§ **Work to complete**:
Below is a listing; repeat exactly the lines from the one containing "atoms 2.747 Å" to the one containing "0.436 states/eV per atom", both included.

§ **Exercise materials**:
Simulation summary

Compound & Symmetry & Case & Theory & Remark & Result \\
\hline
Pt2B & P63/mmc & Na substituting for Pt, 1 in 16 & DFT (PBEsol) & - & lattice constant a 2.916 Å; lattice constant c 10.34 Å; mean distance from the doped site to its 3 nearest neighbours 2.519 Å; change in volume per atom 1.095 % \\
tetragonal ScSiGeTaO8 & I-4m2 & Zr atom occupying a Ta lattice site (Zr_{Ta}), on 1 of 4 sublattice sites & r2SCAN meta-GGA & - & lattice constant a 6.587 Å; lattice constant c 6.082 Å; mean distance from the doped site to its 8 nearest neighbours 2.218 Å; change in volume per atom 1.411 % \\
3R-LaCuO2 & - & Mo atom occupying a Cu lattice site (Mo_{Cu}), on 1 of 8 sublattice sites & r2SCAN meta-GGA & - & lattice constant a 3.846 Å; lattice constant c 17.14 Å; mean distance from the doped site to its 2 nearest neighbours 2.048 Å; change in volume per atom 1.149 % \\
rhombohedral Sc3Pd4Ag & R-3m & - & r2SCAN meta-GGA & - & lattice constant a 4.616 Å; lattice constant c 22.42 Å \\
tetragonal Ir3Si & I4/mcm & Zn atom occupying a Si lattice site (Zn_{Si}), on 1 of 8 sublattice sites & r2SCAN meta-GGA & - & lattice constant a 5.235 Å; lattice constant c 8.034 Å; mean distance from the doped site to its 8 nearest neighbours 2.578 Å; change in volume per atom 0.354 % \\
NpP & Pm-3m & - & DFT (PBEsol) & - & lattice constant a 3.323 Å; density 12.13 g/cm³; mean distance to the nearest neighbour 2.878 Å; mean distance from P to its 8 nearest neighbours 2.878 Å \\
rhombohedral Sb2Se2Te & R3m & Ir atom occupying a Sb lattice site (Ir_{Sb}) (next to 6 Se), on 1 of 14 sublattice sites & r2SCAN+rVV10 & - & lattice constant a 4.092 Å; lattice constant c 29.39 Å; mean distance from the doped site to its 6 nearest neighbours 2.537 Å; change in volume per atom -1.844 % \\
tetragonal In5P2AsSb2 & I-4m2 & Pb atom occupying an In lattice site (Pb_{In}) (next to 2 P and 2 Sb), on 1 of 25 sublattice sites & r2SCAN meta-GGA & - & lattice constant a 4.404 Å; lattice constant c 31.09 Å; change in volume per atom 1.022 % \\
rhombohedral VCoSi & R-3m & Mn atom occupying a Co lattice site (Mn_{Co}) (next to 2 Si and 6 V), x_Mn = 12.5% & r2SCAN meta-GGA & - & lattice constant a 3.737 Å; lattice constant c 19.83 Å; mean distance from the doped site to its 8 nearest neighbours 2.356 Å; change in volume per atom 0.181 % \\
rhombohedral Mn4CrSe8 & R-3m & - & DFT (PBEsol) & - & lattice constant a 7.036 Å; lattice constant c 17.97 Å \\
cubic FeZrF6 & - & O atom occupying a F lattice site (O_{F}), x_O = 16.7% & r2SCAN meta-GGA & - & lattice constant a 7.992 Å; mean distance from the doped site to its 2 nearest neighbours 1.853 Å; change in volume per atom -4.294 % \\
orthorhombic Fe3O4 & Cmcm & vanadium atom occupying a Fe lattice site (site 1 of 2), on 1 of 18 sublattice sites & r2SCAN meta-GGA & not the ground state & lattice constant a 2.878 Å; lattice constant b 9.694 Å; lattice constant c 9.793 Å; mean distance from the doped site to its 6 nearest neighbours 2.108 Å; change in volume per atom -0.245 % \\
When an adatom of Bi on free-standing monolayer 2H-WS2 is calculated with rev-vdW-DF2, the most stable charge with Fermi level in mid gap is 0.00 e. When an adatom of I on free-standing monolayer 2H-MoS2 is calculated with r²SCAN+rVV10, the most stable charge with Fermi level in mid gap is 0.00 e. We ran r²SCAN+rVV10 on the W vacancy in free-standing monolayer 2H-WSe2 under 4% biaxial tensile strain and found that its most stable charge with Fermi level in mid gap is 0.00 e.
First-principles data

Compound, Symmetry, System, Method, Vzz(Co) [10²¹ V/m²], EFG asymmetry parameter η at Co, Absolute value of the ⁵⁹Co quadrupolar coupling [MHz], Highest ⁵⁹Co nuclear quadrupole resonance (NQR) frequency [MHz]
YCo5, Cmmm, element: Co, r2SCAN, -5.48, 0.48, 55.63, 11.64
spinel Co2TiO4, Fd-3m, element: Co, r²SCAN+U+rVV10, 10.48, 0.04, 106.48, 22.81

{"formula": "Ni3Sn4 (001) with a CuAl (001) overlayer", "xc": "r2SCAN+rVV10", "ideal work of separation (W_sep) [J/m2]": 2.97, "shortest nearest-neighbor distance across the interface [angstrom]": 2.47, "Φ(CuAl) − Φ(Ni3Sn4) [eV]": 0.0752}
{"formula": "CaF2 (110) grown on NiF2 (100)", "xc": "r2SCAN+rVV10 with HSE06 band edges", "VBM of CaF2 relative to NiF2 [eV]": -0.875, "CBM of CaF2 relative to NiF2 [eV]": 2.63}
* ScLiS2 (space group R-3m, rhombohedral): DFT (PBEsol) cell length a 3.648 Å, cell parameter along the c axis 17.99 Å [measured: a = 3.687, c = 18.318 Å (α-NaFeO2 type)]
* SnSiO4 (space group C222_1, orthorhombic): DFT (PBEsol) CBM effective mass 0.54 m₀
* α-germanium monoselenide (space group Pnma, orthorhombic), two-dimensional (2D) nanosheet, 3 ML: HSE06@PBE CBM depth below vacuum 3.41 eV [measured: GeSe (Pnma): electron affinity = 4.27 eV (ionisation energy less the band gap)]
* AlCuNi (space group P3m1, trigonal): DFT (PBE) cell length a 2.685 Å, cell parameter along the c axis 6.040 Å, ρ 6.571 g/cm³, mean distance to the closest neighbouring atom 2.490 Å, minimum distance between any two atoms 2.455 Å
* zinc-blende boron monoarsenide(110) surface, d_slab = 11.8 Å: DFT (PBE) VBM depth below vacuum 5.09 eV
* NiPtFe2 (space group Pmmm, orthorhombic): PET-OMat-S (machine-learned potential) arithmetic mean of the Voigt and Reuss shear moduli 84.33 GPa, VRH Young's modulus 218.4 GPa, Poisson's ratio (Hill) 0.295, vL (polycrystal) 4.918 km s⁻¹, polycrystalline transverse sound velocity 2.653 km s⁻¹, θD^el 378.3 K
* omega-phase titanium(11-20) surface, d_slab = 11.3 Å: DFT (PBE) work function φ 4.42 eV [measured: Ti (P63/mmc): work function = 4.3 eV]
* ZnMgO2 (space group R-3m, rhombohedral), neutral vacancy on the oxygen sublattice (V_O) (next to 6 Mg), 32-atom simulation cell, with respect to the elemental phases: MACE-MPA-0+D3(BJ) (machine-learned potential) ΔEf 7.39 eV
* Sn4Se7S (space group R3m, rhombohedral): DFT (PBE) ρ 5.293 g/cm³, mean distance to the closest neighbouring atom 2.707 Å, cell length a 7.744 Å, cell parameter along the c axis 19.20 Å, S–neighbour distance averaged over the 3 closest atoms 2.632 Å, Se–neighbour distance averaged over the 3 closest atoms 2.747 Å
* W2SSeTe2 (space group P3m1, trigonal), chlorine atom occupying a tellurium lattice site (Cl_Te) (site 1 of 2), 1/8 substitution: rev-vdW-DF2 substitutional energy 0.04 eV
* Al2GaInO6 (space group Cm, monoclinic), zinc atom occupying an aluminum lattice site (Zn_Al) (6-fold site), 1/6 substitution: DFT (PBE) net spin magnetic moment per cell 1 μ_B, largest single-site spin moment (m_max) 0.126 μ_B
* BiSbSTe2 (space group R3m, rhombohedral), two-dimensional (2D) nanosheet, number of layers: 1: PBEsol+D3(BJ) theoretical lowest direct bandgap 0.963 eV
* AuPdSn2 (space group P-3m1), (11-20) surface, 6.3 Å film: DFT (PBE) work function φ 4.15 eV
* V2NbHfO8 (space group Pmmm, orthorhombic): DFT (r2SCAN) (remark: doubtful: it includes the strain energy of another functional's geometry) E_form -2.95 eV per atom
* Al4Ni3Pt (space group R3, rhombohedral), gallium atom occupying an aluminum lattice site (Ga_Al) (next to 6 Al, 6 Ni and 1 Pt), 12.5% Ga-doped: DFT (PBEsol) (remark: doubtful) electronic density of states near the Fermi level (within about 0.4 eV) 0.263 states/eV per atom
* WTaTi2Si4 (space group Pmm2, orthorhombic): SCAN electronic density of states near the Fermi level (within about 0.4 eV) 0.436 states/eV per atom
ordered PtSe1.6Te0.4 (P3m1), neutral Pt monovacancy (V(Pt)) (site 1 of 5), 45-atom cell; HSE06+D3(BJ); mean density of states in a window of roughly ±0.4 eV centred on E_F 0.215 states/eV per atom
ordered FeAsSb0.5P0.5 (C2/m); PBEsol; V/N 15.2 Å3/atom
ScIrO4 (P21/c), (001) surface, 7.0 Å film; PBEsol; surface energy per unit area 1.31 J m-2
Y2FePt3Ge4 (P-4m2), Ir-for-Pt substitution (Ir(Pt)) (4-fold site), 1 in 12; r2SCAN+SOC; mean density of states in a window of roughly ±0.4 eV centred on E_F 0.449 states/eV per atom
AcZnAsO (P4/nmm); HSE06; V/N 20.4 Å3/atom
Zr2TiPdNi3As4 (Pm), Pt substituting for Pd, 1 in 4; mBEEF; theoretical gap between the highest occupied and lowest unoccupied levels 0.000 eV
HfSn3S4Se4 (Cm); MACE-MPA-0+D3(BJ) (machine-learned potential); lowest q = 0 optical phonon frequency ν_opt (minus sign if imaginary) 54.38 cm^-1
SrCaNiZn (R3m), (11-20) surface, 4.2 Å film; r2SCAN+rVV10; work function 2.72 eV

§ **Response below**:
* Sn4Se7S (space group R3m, rhombohedral): DFT (PBE) ρ 5.293 g/cm³, mean distance to the closest neighbouring atom 2.707 Å, cell length a 7.744 Å, cell parameter along the c axis 19.20 Å, S–neighbour distance averaged over the 3 closest atoms 2.632 Å, Se–neighbour distance averaged over the 3 closest atoms 2.747 Å
* W2SSeTe2 (space group P3m1, trigonal), chlorine atom occupying a tellurium lattice site (Cl_Te) (site 1 of 2), 1/8 substitution: rev-vdW-DF2 substitutional energy 0.04 eV
* Al2GaInO6 (space group Cm, monoclinic), zinc atom occupying an aluminum lattice site (Zn_Al) (6-fold site), 1/6 substitution: DFT (PBE) net spin magnetic moment per cell 1 μ_B, largest single-site spin moment (m_max) 0.126 μ_B
* BiSbSTe2 (space group R3m, rhombohedral), two-dimensional (2D) nanosheet, number of layers: 1: PBEsol+D3(BJ) theoretical lowest direct bandgap 0.963 eV
* AuPdSn2 (space group P-3m1), (11-20) surface, 6.3 Å film: DFT (PBE) work function φ 4.15 eV
* V2NbHfO8 (space group Pmmm, orthorhombic): DFT (r2SCAN) (remark: doubtful: it includes the strain energy of another functional's geometry) E_form -2.95 eV per atom
* Al4Ni3Pt (space group R3, rhombohedral), gallium atom occupying an aluminum lattice site (Ga_Al) (next to 6 Al, 6 Ni and 1 Pt), 12.5% Ga-doped: DFT (PBEsol) (remark: doubtful) electronic density of states near the Fermi level (within about 0.4 eV) 0.263 states/eV per atom
* WTaTi2Si4 (space group Pmm2, orthorhombic): SCAN electronic density of states near the Fermi level (within about 0.4 eV) 0.436 states/eV per atom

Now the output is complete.